Vertical Limit is one of those films that all you need to do is sit back, open your eyes wide, hold on to your chair, and enjoy the ride.
Our Rating

Genre(s): Action, Adventure, Thriller

Director: Martin Campbell

Actors: Chris O'Donnell, Bill Paxton, Robin Tunney, Scott Glenn, Izabella Scorupco, Temuera Morrison

Year: 2000

MPAA Rating: PG-13

Country: USA

After the first 20 minutes or so of harrowing scenes, multiple-character introductions, and mumbling mountain-climbing mumbo-jumbo, I leaned over to my Japanese friend, who sat wide-eyed, enthralled, yet confused, and asked her if she knew what was going on. She shook her head no, so I wrapped it up for her: “There is a brother and a sister. They both climb mountains. After a few years of not seeing each other after a bad accident, they meet at one of the tallest mountains in the world.
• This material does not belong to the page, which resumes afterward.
amorphous Ti0.7Dy0.3O1.85 on GaN / ML-r2SCAN with hybrid band edges (remark: a learned potential made the glass; this method failed a lab check; 4f levels left out) / conduction-edge offset (insulator minus the semiconductor): 0.8 eV
Hf0.9Y0.1O1.95 on top of Si / ML-r2SCAN with hybrid band edges, after melting in r2SCAN (remark: this method failed a lab check) / conduction-edge offset (insulator minus the semiconductor): 1.6 eV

The sister is there to bring a very rich man to the top of the mountain, because he wants to make a TV commercial for his new business. There is an accident, so the brother and others must go save his sister and the rich man at the top of the mountain.” Aaaah… OK… that is really all my friend needed to know, because other than those plot basics, Vertical Limit is one of those films that all you need to do is sit back, open your eyes wide, hold on to your chair, and enjoy the ride.
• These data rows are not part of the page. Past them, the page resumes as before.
Task: estimate the ML-DFT (r2SCAN) result for the interface between Ga$_{3}$Mo and a-SiO$_{2}$ (remark: a learned potential made the glass).
Answer: work of separation W$_{sep}$ without relaxation 0.1 J/m2

Q: What does ML-DFT (r2SCAN) give for KCa$_{2}$RhO$_{4}$ (space group #65)?
A: The hole effective mass m$_{h}$* is 2.5 mₑ.

Task: estimate the ML-r²SCAN+rVV10 result for K$_{8}$Si$_{2}$Te$_{6}$As$_{5}$ (space group #62).
Answer: hole effective mass m$_{h}$* 3.1 mₑ

Q: What does ML-hybrid DFT (HSE06) give for a Ba$_{Au}$ center in Ba$_{5}$Au$_{2}$O$_{8}$ (space group #157) (remark: further charges may be stable)?
A: The acceptor ionization energy (−/0) is 1.1 eV.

ML-hybrid DFT (HSE06) gives orthorhombic LaIrPd$_3$PtRh (space group Pmma) an estimated band gap of 0.00 eV.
Values estimated by a neural network (not calculations).

compound & symmetry & functional & shear modulus of elasticity [GPa] \\
\hline
Ag1 Ir1 & P4/nmm & ML-DFT (r2SCAN) & 70 \\
Fe8 Ni8 Ta1 & Pmmn & ML-DFT (r2SCAN) & 75 \\
Hf1 Mo1 O2 Te1 Zr3 & P3m1 & ML-DFT (r2SCAN) & 83 \\
Mg4 Pd1 Sn1 & C2/c & ML-DFT (r2SCAN) & 17.6 \\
Task: estimate the ML-r²SCAN+rVV10 with HSE06 band edges result for single-layer SnO contacted by Re(0001) (remark: this method failed a lab check).
Answer: electron barrier 1.59 eV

Chris O’Donnell (with lovely, fluffy, growing-out hair) and Robin Tunney (who kicks butt, but has odd eyes that are too close together, in a way that kind of distracts me) are the estranged siblings, Peter and Annie Garrett. Bill Paxton, one of the worst actors in the world, plays the rich man Elliot Vaughn, who I think is loosely modeled on Richard Branson, the British über-successful businessman who tried to fly around the world in a hot-air balloon (among other adventurous things that only rich people can afford). Except Paxton is an ass, and of course has a dark side. Let’s just say that he is not a millionaire (billionaire?) that you want to be stuck in a crevasse with at 26,000 feet. After the botched ascent, where Annie, Vaughn, and leader Tom (Nicolas Lea from The X-Files) get trapped in said crevasse, brother Peter is the only one who refuses to just let them die on the mountain. So he and his rag-tag group of rescuers go up K2, hauling along cylinders of nitroglycerine strapped to their backs to blow the survivors out of the ice (not kidding! remember, you need explosions in an action movie!).
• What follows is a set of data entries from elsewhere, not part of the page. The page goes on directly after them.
Approximate values from a learned model for possibly hypothetical materials (not calculations).

GaAs/GaSb, coherently strained to (001)-oriented InAs by ML-HSE06+SOC (remark: this method failed a lab check) → hole barrier from the first layer into the second -0.27 eV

Machine-learning estimates (not simulated directly)

formula; space group; method; ε2 at 1.25 eV excluding the intraband (Drude) term
Sc3NiSb; Pm-3m; ML-r2SCAN+rVV10; 20.3
ScYCa2Te2S2; R-3m, rhombohedral; ML-r2SCAN+rVV10; 6.4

Now, I’ve heard others criticize Vertical Limit for having a lack of character development. But for an action movie, I could actually tell these people apart, and kind of cared about them, even though I knew that most of them were going to die dramatically… You don’t go to a movie like this for the actors to pensively stare off in the distance and flashback to a softer-focus time. You want a big piece of ice to fall on their head! Yeah! And Vertical Limit totally delivered in that sense. There is really no time wasted in this film, as just when one character survives a physical test, another one or two gets swept down the mountain by an avalanche.

Vertical Limit is the most fun, stressful, and edge-of-your-seat time that I’ve had at a big-budget Hollywood flick in quite awhile, and that’s nothing to shake an ice-axe at!